Senegal's Democratic Unrest And The Ghosts Of French Colonialism

The violence that erupted following the sentencing of opposition politician Ousmane Sonko to two years in prison left 16 people dead and 500 arrested. This reveals deep fractures in Senegalese democracy that has traces to France's colonial past.

Image of Senegalese ​Protesters celebrating Sonko being set free by the court, March 2021

Protesters celebrate Sonko being set free by the court, March 2021

Pierre Haski

-Analysis-

PARIS — For a long time, Senegal had the glowing image of one of Africa's rare democracies. The reality was more complicated than that, even in the days of the poet-president Léopold Sedar Senghor, who also had his dark side.

But for years, the country has been moving down what Senegalese intellectual Felwine Sarr describes as the "gentle slope of... the weakening and corrosion of the gains of Senegalese democracy."

This has been demonstrated once again over the last few days, with a wave of violence that has left 16 people dead, 500 arrested, the internet censored, and a tense situation with troubling consequences. The trigger?
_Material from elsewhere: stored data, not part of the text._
| formula | symmetry | functional | effective mass of electrons [m₀] |
|---|---|---|---|
| Ba2SrWO6 | P21/c | ML-r2SCAN | 0.92 |
| B14 H20 Mn1 N2 O14 | P-1 | ML-r2SCAN+U+rVV10 | 3.8 |
| C11H14O3 | Pnnm | ML-r2SCAN+U | 6.3 |
| Ba8 Ge4 S3 Te5 Th1 | P1 | ML-r2SCAN | 0.74 |
| Al5 B2 Be5 Ga3 O20 | P-1 | ML-r2SCAN | 0.48 |
| CdB12H12 | Cc | ML-r2SCAN+rVV10 | 1.88 |
| Al1 Fe1 La3 Se7 | P63 | ML-r2SCAN | 7.6 |
| Fr2 Na4 Pd6 Pt3 Se12 | Fmmm | ML-r2SCAN+rVV10 | 0.75 |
Properties predicted by machine learning for materials that may not exist (not simulated directly).

| Formula | Functional | Schottky barrier height for electrons [eV] |
|---|---|---|
| LiF (110)–Cu (111) interface | ML-r2SCAN+rVV10 with HSE06 band edges | 6.15 |
| α-silicon nitride-structured Si3N4 (10−10)–Pd (001) interface | ML-r2SCAN+rVV10 with HSE06 band edges | 4.38 |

Machine-learning estimates for possibly hypothetical materials (not first-principles results):

formula	symmetry	method	CB spin-splitting coefficient α [eV Å]
C$_7$H$_{12}$AgClOs$_2$O$_7$S	P$\bar{1}$, #2	ML-r2SCAN + SOC	0.000
YZrAsO$_6$	P$\bar{3}$1c, #163	ML-r2SCAN + SOC	0.000
BiInTeS$_2$	P2$_1$/m, #11	ML-r2SCAN + SOC	0.000
RbNbCl$_6$	C2/c, #15	ML-r2SCAN + SOC	0.000
Na$_3$In(PO$_4$)$_2$	C2/m, #12	ML-r2SCAN + SOC	0.000
K$_6$Rb$_3$In$_3$FeI$_2$Br$_{12}$	P$\bar{1}$, #2	ML-r2SCAN + SOC	0.000
BaScAuSe$_3$	Cmcm, #63	ML-r2SCAN + SOC	0.000
Na$_2$SnTeS$_2$	Cmc2$_1$, #36	ML-r2SCAN + SOC	0.260
Mg$_9$In$_2$Ga$_3$N$_{11}$	P$\bar{1}$, #2	ML-r2SCAN + SOC	0.000
LiHgOBr	Pmma, #51	ML-r2SCAN + SOC	0.000
Sr$_2$HfS$_8$O$_{28}$	P2$_1$/c, #14	ML-r2SCAN + SOC	0.000
CsSnBrF$_2$	P2$_1$/m, #11	ML-r2SCAN + SOC	0.000
Rb2Zn3(SO3)4	Pm	ML-r2SCAN + SOC	0.065
TlAgBa$_2$Br$_6$	R3, #146	ML-r2SCAN + SOC	0.087
C$_{32}$F$_{26}$O$_2$	P$\bar{1}$, #2	ML-r2SCAN + SOC	0.000
Cs$_3$Ac$_3$Hf$_2$ZrS$_{12}$	P2$_1$/m, #11	ML-r2SCAN + SOC	0.000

# Values estimated by a neural network for known or invented materials

Q: What does ML-r2SCAN+rVV10 with HSE06 band edges give for the B2 PrCd(100)/orthorhombic SnWO<sub>4</sub>(010) interface (remark: this method failed a lab check; 4f levels left out)?
A: The electron barrier is -0.09 eV.

Task: estimate the ML-PBEsol+SOC result for the hafnium selenide Hf<sub>2</sub>Se [No. 194].
Answer: resistivity at 300 K 57 μΩ cm

Q: What does ML-HSE06 give for a Cr atom occupying a Be lattice site (Cr<sub>Be</sub>) in lanthanum actinium beryllium sulfide LaAcBeS<sub>4</sub> [No. 74] (remark: further charges may be stable)?
A: The transition level above valence band (0/-1) is 1.85 eV.

Task: estimate the ML-r2SCAN result for ScFeGeTe [P3m1].
Answer: plasma frequency 1.91 eV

Properties predicted by machine learning for real and hypothetical materials

Ca3RhBi3 (R-3m)
functional: ML-r2SCAN meta-GGA
ΔEf: -0.72 eV per atom

ordered CoSb0.75As0.25 (Pmm2), (001) surface
functional: ML-r2SCAN meta-GGA
E_vac − EF: 4.66 eV

Sr3Zr2UCr4NO6 (Fddd)
functional: ML-HSE06 hybrid DFT
predicted band gap: 0.00 eV

Ni3Hf/a-ZrO2
functional: ML-r2SCAN meta-GGA
remark: a learned potential made the glass; this method failed a lab check
EWF: 4.05 eV

GeSiSe4 (P21/c)
functional: ML-r2SCAN meta-GGA
mean linear CTE at 300 K: 17.5 ppm/K

In0.375Al0.625As0.375Sb0.625/In0.625Al0.375P on InP(001)
functional: ML-HSE06 with spin–orbit coupling
remark: this method failed a lab check
ΔEc (In0.625Al0.375P relative to In0.375Al0.625As0.375Sb0.625): -0.17 eV

InPtAl (P-62c)
functional: ML-PBEsol with spin–orbit coupling
bulk resistivity at room temperature: 20.3 μΩ·cm

Zr–Nb–O–N glass (29.8 at.% Zr, 5.7 at.% Nb, 45.8 at.% O and 18.7 at.% N)
functional: ML-r2SCAN+rVV10
remark: a learned potential made the glass
Young's modulus: 147 GPa

cesium uranium oxide Cs4UO5 (I4)
functional: ML-r2SCAN meta-GGA
predicted band gap: 2.30 eV

cubic NbC(100)/α-GaGeTe(0001) contact
functional: ML-r2SCAN+rVV10 with HSE06 band edges
remark: this method failed a lab check
φBn: 0.02 eV

molybdenum cobalt boride MoCoB2 (Pnma)
functional: ML-DFT (PBEsol)
ΔEf: -0.49 eV per atom

intermetallic Sc4Zn3Sn (R-3m), (0001) surface
functional: ML-RPBE
adsorption energy of CH3 calculated with the RPBE functional: 0.24 eV

Al–O–N glass (43.1 at.% Al, 41.6 at.% O and 15.4 at.% N)
functional: ML-HSE06 hybrid DFT
remark: a learned potential made the glass
predicted band gap Eg including band-tail states: 3.95 eV

Au(001)/calcium hexaboride-structured LaB6(111) interface
functional: ML-r2SCAN+rVV10
remark: this method failed a lab check
W_sep: 1.80 J/m²

intermetallic Sc6Rh2Sn (Immm)
functional: ML-r2SCAN meta-GGA
ΔEf: -0.68 eV per atom

barium copper scandium oxide BaCuScO3 (Cmcm), at 300 K
functional: ML-r2SCAN meta-GGA
κ_lat without phonon-isotope scattering: 5.0 W m⁻¹ K⁻¹

Al30.2In6Ga2.8Zn1.2O59.8 glass
functional: ML-r2SCAN+rVV10
remark: a learned potential made the glass
Young's modulus: 145 GPa

Fe3Ge on Si(001)
functional: ML-r2SCAN with HSE06 band edges
remark: this method failed a lab check
φBn: 0.48 eV

manganese tungsten oxide Mn5WO8 (C2)
functional: ML-r2SCAN+U and HSE06
high-frequency relative permittivity: 4.41

Ba3Sm2O5Te (P4/mmm), (001) surface
functional: ML-r2SCAN meta-GGA
surface formation energy: 0.55 J/m²

C24H16Au2N8Pt (P-1)
functional: ML-r2SCAN meta-GGA
remark: without LO-TO splitting
maximum zone-center phonon frequency (no LO-TO splitting): 3361 cm-1

rubidium cadmium tin telluride Rb2CdSnTe4 (I-42m)
functional: ML-r2SCAN meta-GGA
directionally averaged lattice thermal conductivity κl at 300 K for a monoisotopic composition (Peierls–Boltzmann equation, r2SCAN): 0.92 W m⁻¹ K⁻¹

potassium lanthanum silicide KLaSi (Pnma)
functional: ML-r2SCAN meta-GGA
average electron effective mass: 0.62 m0

cesium thallium bromide CsTl3Br4 (Cmmm)
functional: ML-r2SCAN+rVV10
hole effective mass: 0.53 m0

Compound, Functional, Remark, Formation energy [eV/atom]
amorphous B45Nb28Cu27 oxide, ML-r2SCAN+rVV10, a learned potential made the glass, -2.36
glassy GeTeSe (atomic ratio Ge:Te:Se = 65:19:16), ML-r2SCAN+rVV10, a learned potential made the glass, 0.07
"glassy B–Si–Ti–O (19.8 at.% B, 12.5 at.% Si, 4.4 at.% Ti and 63.4 at.% O)", ML-r2SCAN+rVV10, a learned potential made the glass, -2.77
"glassy Al–Zr–Sr–O–N (29.7 at.% Al, 7.9 at.% Zr, 2 at.% Sr, 56.8 at.% O and 3.6 at.% N)", ML-r2SCAN+rVV10, a learned potential made the glass, -3.19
- calcium aluminum phosphide (Ca3Al2P4) in C2/c, C_Al center, at the chemical potential limit most favorable to the defect: ML-r²SCAN with HSE06 band edges (remark: further charges may be stable) formation energy ΔE_f with the Fermi level at the center of the bandgap 2.56 eV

Crystal & Method & Remark & Estimated optical band gap (Tauc) [eV] \\
\hline
amorphous La-Si-Hf-O-N (cation ratio La:Si:Hf = 43:32:25, N/(N+O) = 0.11) & ML-r2SCAN with HSE06's shift & a learned potential made the glass; this method failed a lab check & 4.71 \\
amorphous Ta–Te–Se (15 at.% Ta, 47 at.% Te and 38 at.% Se) & ML-r2SCAN with HSE06's shift & a learned potential made the glass; this method failed a lab check & 0.93 \\
amorphous Ba$_{0.69}$Si$_{0.19}$La$_{0.12}$O$_x$ & ML-r2SCAN with HSE06's shift & a learned potential made the glass; this method failed a lab check & 4.41 \\
amorphous Sc$_{0.65}$Pb$_{0.21}$Si$_{0.14}$O$_x$ & ML-r2SCAN with HSE06's shift & a learned potential made the glass; this method failed a lab check & 4.01 \\
amorphous B68Hf32 oxide & ML-r2SCAN with HSE06's shift & a learned potential made the glass; this method failed a lab check & 6.26 \\
amorphous Hf-Al-Ca-O-N (cation ratio Hf:Al:Ca = 66:21:13, N/(N+O) = 0.26) & ML-r2SCAN with HSE06's shift & a learned potential made the glass; this method failed a lab check & 3.92 \\
amorphous LaBiO$_x$ (La:Bi = 57:43) & ML-r2SCAN with HSE06's shift & a learned potential made the glass; this method failed a lab check & 3.32 \\
amorphous Sb–Te–S (48 at.% Sb, 29 at.% Te and 23 at.% S) & ML-r2SCAN with HSE06's shift & a learned potential made the glass; this method failed a lab check & 0.70 \\
amorphous In–Ge–Se–S (47 at.% In, 15 at.% Ge, 5 at.% Se and 33 at.% S) & ML-r2SCAN with HSE06's shift & a learned potential made the glass; this method failed a lab check & 0.50 \\
amorphous Ge–Sb–Te–Se (31 at.% Ge, 30 at.% Sb, 30 at.% Te and 9 at.% Se) & ML-r2SCAN with HSE06's shift & a learned potential made the glass; this method failed a lab check & 0.37 \\
amorphous Sr$_{0.39}$B$_{0.3}$P$_{0.31}$O$_x$ & ML-r2SCAN with HSE06's shift & a learned potential made the glass; this method failed a lab check & 6.86 \\
amorphous Hf-La-Y-O-N (cation ratio Hf:La:Y = 53:35:12, N/(N+O) = 0.25) & ML-r2SCAN with HSE06's shift & a learned potential made the glass; this method failed a lab check & 3.64 \\
amorphous TaAlO$_x$ (Ta:Al = 79:21) & ML-r2SCAN with HSE06's shift & a learned potential made the glass; this method failed a lab check & 4.75 \\
amorphous Mg-Si-O-N (cation ratio Mg:Si = 52:48, N/(N+O) = 0.44) & ML-r2SCAN with HSE06's shift & a learned potential made the glass; this method failed a lab check & 4.60 \\
amorphous AlNaO$_x$ (Al:Na = 89:11) & ML-r2SCAN with HSE06's shift & a learned potential made the glass; this method failed a lab check & 5.38 \\
amorphous Al-Y-B-O-N (cation ratio Al:Y:B = 78:12:10, N/(N+O) = 0.2) & ML-r2SCAN with HSE06's shift & a learned potential made the glass; this method failed a lab check & 5.01 \\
Values estimated by a neural network for materials that may not exist

Crystal; Method; Remark; Predicted E_Tauc [eV]
amorphous Hf81Sc19 oxide; ML-r2SCAN with HSE06's shift; "a learned potential made the glass; this method failed a lab check"; 5.5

ML estimates for possibly hypothetical materials (not calculations).

crystal & symmetry & case & method & remark & ionization potential (IP) [eV] \\
\hline
Ba3SrTi3GeO12 & #2 & (010) surface plane, from the bulk band edges & ML-HSE06 & - & 6.01 \\
SrNdAlGeO6 & #15 & (010) surface plane, from the bulk band edges & ML-HSE06 & 4f levels left out & 7.55 \\
Sc2Se5 & #12 & (60-1) surface plane, from the bulk band edges & ML-HSE06 & - & 5.67 \\
Ac2SnS5 & #55 & (100) surface plane, from the bulk band edges & ML-HSE06 & - & 6.04 \\
Ba2Ta2O7 & #36 & (010) surface plane, from the bulk band edges & ML-HSE06 & - & 7.71 \\
FrNaPbF6 & #149 & (2-1-12) surface plane, from the bulk band edges & ML-HSE06 & - & 10.06 \\
Cu2ScCrO4 & #164 & (11-20) surface plane, from the bulk band edges & ML-HSE06 & - & 5.06 \\
Sr5Nb2O10 & #36 & (010) surface plane, from the bulk band edges & ML-HSE06 & - & 5.15 \\
LiSi2N3 & #36 & (100) surface plane, from the bulk band edges & ML-r²SCAN & - & 6.45 \\
ordered Mg0.5Zn0.5Se & #62 & (100) surface plane, from the bulk band edges & ML-HSE06 & - & 6.61 \\
Ge2As2S7 & P21/c & (111) surface, from the bulk band edges & ML-HSE06 & - & 6.63 \\
AgMnF4 & #14 & (001) surface plane, from the bulk band edges & ML-HSE06 & - & 7.65 \\
Hf2ScIn4SeN7 & P-31m & (2-1-12) surface, from the bulk band edges & ML-r²SCAN & - & 4.72 \\
BaZr(FeO3)2 & #167 & (0001) surface plane, from the bulk band edges & ML-HSE06 & - & 4.25 \\
Bi2TeO5 & Cmc21 & (110) surface, from the bulk band edges & ML-HSE06 & - & 5.96 \\
VSb3(PO4)4 & #6 & (21-3) surface plane, from the bulk band edges & ML-HSE06 & - & 7.65 \\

{"formula": "In0.5Al0.3125Ga0.1875As/In0.625Ga0.375As0.625Sb0.375 on InP(001)", "xc": "ML-HSE06 with spin–orbit coupling", "remark": "this method failed a lab check", "electron barrier from the first layer into the second layer [eV]": -0.18}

- amorphous Te71Nb29 oxide: ML-r2SCAN+rVV10 (remark: a learned potential made the glass) density (d) 5.26 g/cm³
- amorphous GeO₂-Ta₂O₅ (molar ratio 70.1:29.9): ML-r2SCAN+rVV10 (remark: a learned potential made the glass) density (d) 5.61 g/cm³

melt-quenched amorphous Si0.56Ti0.31B0.13OxNy (N/(N+O) = 0.2) / ML-r2SCAN+rVV10 (remark: a learned potential made the glass) / material density: 2.78 g/cc
OsLuH5 [C2/m, No. 12] / ML-DFT (r2SCAN) (remark: without LO-TO splitting) / ω_max(Γ): 2176 cm-1
melt-quenched amorphous Si0.79Ca0.21OxNy (N/(N+O) = 0.31) / ML-r2SCAN with HSE06's shift (remark: a learned potential made the glass; this method failed a lab check) / estimated Tauc optical gap: 5.49 eV
Rh3In2LuO9 [P-3m1, No. 164] / ML-r2SCAN+U and HSE06 / ε(0): 17.5
CuYCaTe2S [Cmcm, No. 63] / ML-DFT (r2SCAN) / high-frequency dielectric constant: 8.5
Sc3Ge2 [Pmma, No. 51] / ML-DFT (r2SCAN) / modulus of rigidity (G): 57 GPa
CoSrSbO5 [P21/c, No. 14] / ML-DFT (r2SCAN) / effective mass (holes): 6.2 m0
MoSi2(110)/ML PdS2 junction / ML-r2SCAN+rVV10 / unrelaxed separation energy per unit area: 1.56 J/m^2
SrAs2 [Pnma, No. 62], C_As, growth conditions giving the lowest defect formation energy / ML-r2SCAN with HSE06 band edges (remark: further charges may be stable) / midgap formation energy: 2.97 eV
β-In0.5Ga1.5O3/β-Al0.25In0.25Ga1.5O3 heterojunction, pseudomorphic on β-Al1.25In0.25Ga0.5O3(−201) / an ML model of a dielectric-dependent hybrid+SOC (remark: this method failed a lab check) / CBO (second layer relative to the first layer): 0.30 eV
Ta(110) on Li3PO4(010) (lithiophosphate structure) / ML-r2SCAN+rVV10 (remark: this method failed a lab check) / work of interfacial separation per unit area: 0.80 J/m^2
SnPtSe [Pca21, No. 29], Cl_Se / ML-hybrid DFT (HSE06) (remark: further charges may be stable) / trap level E_t − E_v (0/+): 0.60 eV
GeTe(11-20) [R3m]/BaHfN2(001) [P4/nmm] heterostructure / ML-r2SCAN+rVV10 with HSE06 band edges / VBO (film relative to the substrate): -0.08 eV
Sc5GeN6 [C2/m, No. 12] / ML-DFT (r2SCAN) / ω_p: 2.66 eV
Ba0.5Sr0.5TiO3/LaScO3 on SrTiO3(001) / an ML model of a dielectric-dependent hybrid+SOC (remark: this method failed a lab check) / CBO (second layer relative to the first layer): 2.70 eV
Sb2O5(210) surface [P4mm, No. 99] / ML-DFT (r2SCAN) / surface energy γ: 1.09 J/m^2
In3AsTe2(010) surface [Immm, No. 71] / ML-RPBE / RPBE adsorption energy of OH: 0.58 eV
HfBe2Ba2O6 [C2/m, No. 12] / ML-DFT (r2SCAN) / modulus of rigidity (G): 51 GPa
Sc2Ba2Se5 [P-3m1, No. 164], at T = 300 K / ML-DFT (r2SCAN) / isotopically pure lattice thermal conductivity: 1.89 W/(m·K)
Y2RaO4 [Pnma, No. 62], Vac_O / ML-DD-RSH-CAM (remark: further charges may be stable) / trap level E_t − E_v (0/+): 5.11 eV
TaBa2LiN3F [P21/c, No. 14] / ML-DFT (r2SCAN) / m_e*: 1.13 m0
Sr4Zr3Mo7O30 [P2], (101) surface / ML-r2SCAN+rVV10 / ionisation energy: 4.91 eV
WAlScO6 [P312, No. 149] / ML-DFT (r2SCAN) / B_0: 199 GPa
LiMgHgBi [F-43m], Bi and Mg on each other's sites, charge: 0 / ML-r2SCAN+rVV10 / antisite pair formation energy (nearby sites): 1.70 eV
Sc5Pt2N4(107) surface [I4/mmm, No. 139] / ML-RPBE / adsorption energy of atomic hydrogen at the GGA-RPBE level: -0.68 eV
Rh6Zn2Mn2Ba4N3 [P-3m1, No. 164] / ML-DFT (r2SCAN) / B_0: 91 GPa
melt-quenched amorphous Te0.76Si0.22Ti0.02O2 / ML-r2SCAN with HSE06's shift (remark: a learned potential made the glass; this method failed a lab check) / estimated Tauc optical gap: 3.65 eV
InGaN2(100) [Pmc21] [wurtzite (11-20)]/SnF4(001) [I4/mmm] heterostructure / ML-r2SCAN+rVV10 with HSE06 band edges / VBO (film relative to the substrate): 4.67 eV
UAl2Br8 [C2/m, No. 12] / ML-r2SCAN+rVV10 / enthalpy of formation: -1.38 eV atom⁻¹
TaInO4 [I41/a, No. 88], Ta_i / ML-r2SCAN with HSE06 band edges (remark: further charges may be stable) / trap level E_t − E_v (−/0): 4.52 eV
Mg0.8Si0.2O1.2 on a ML MoSe2 substrate / ML-r2SCAN with hybrid band edges (remark: a learned potential made the glass; this method failed a lab check) / conduction band offset (CBO, the insulator relative to the semiconductor): 2.74 eV
Ca3Sr3Ba2Se6S3 [Pm, No. 6] / ML-r2SCAN+rVV10 / m_e*: 0.56 m0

The sentencing last Thursday of opposition politician Ousmane Sonko to two years in prison, which could exclude him from the 2024 presidential elections.

Young people took to the streets when the verdict was announced, accusing the justice system of having become a political tool. Ousmane Sonko had been accused of rape but was convicted of "corruption of youth," a change that rendered the decision incomprehensible.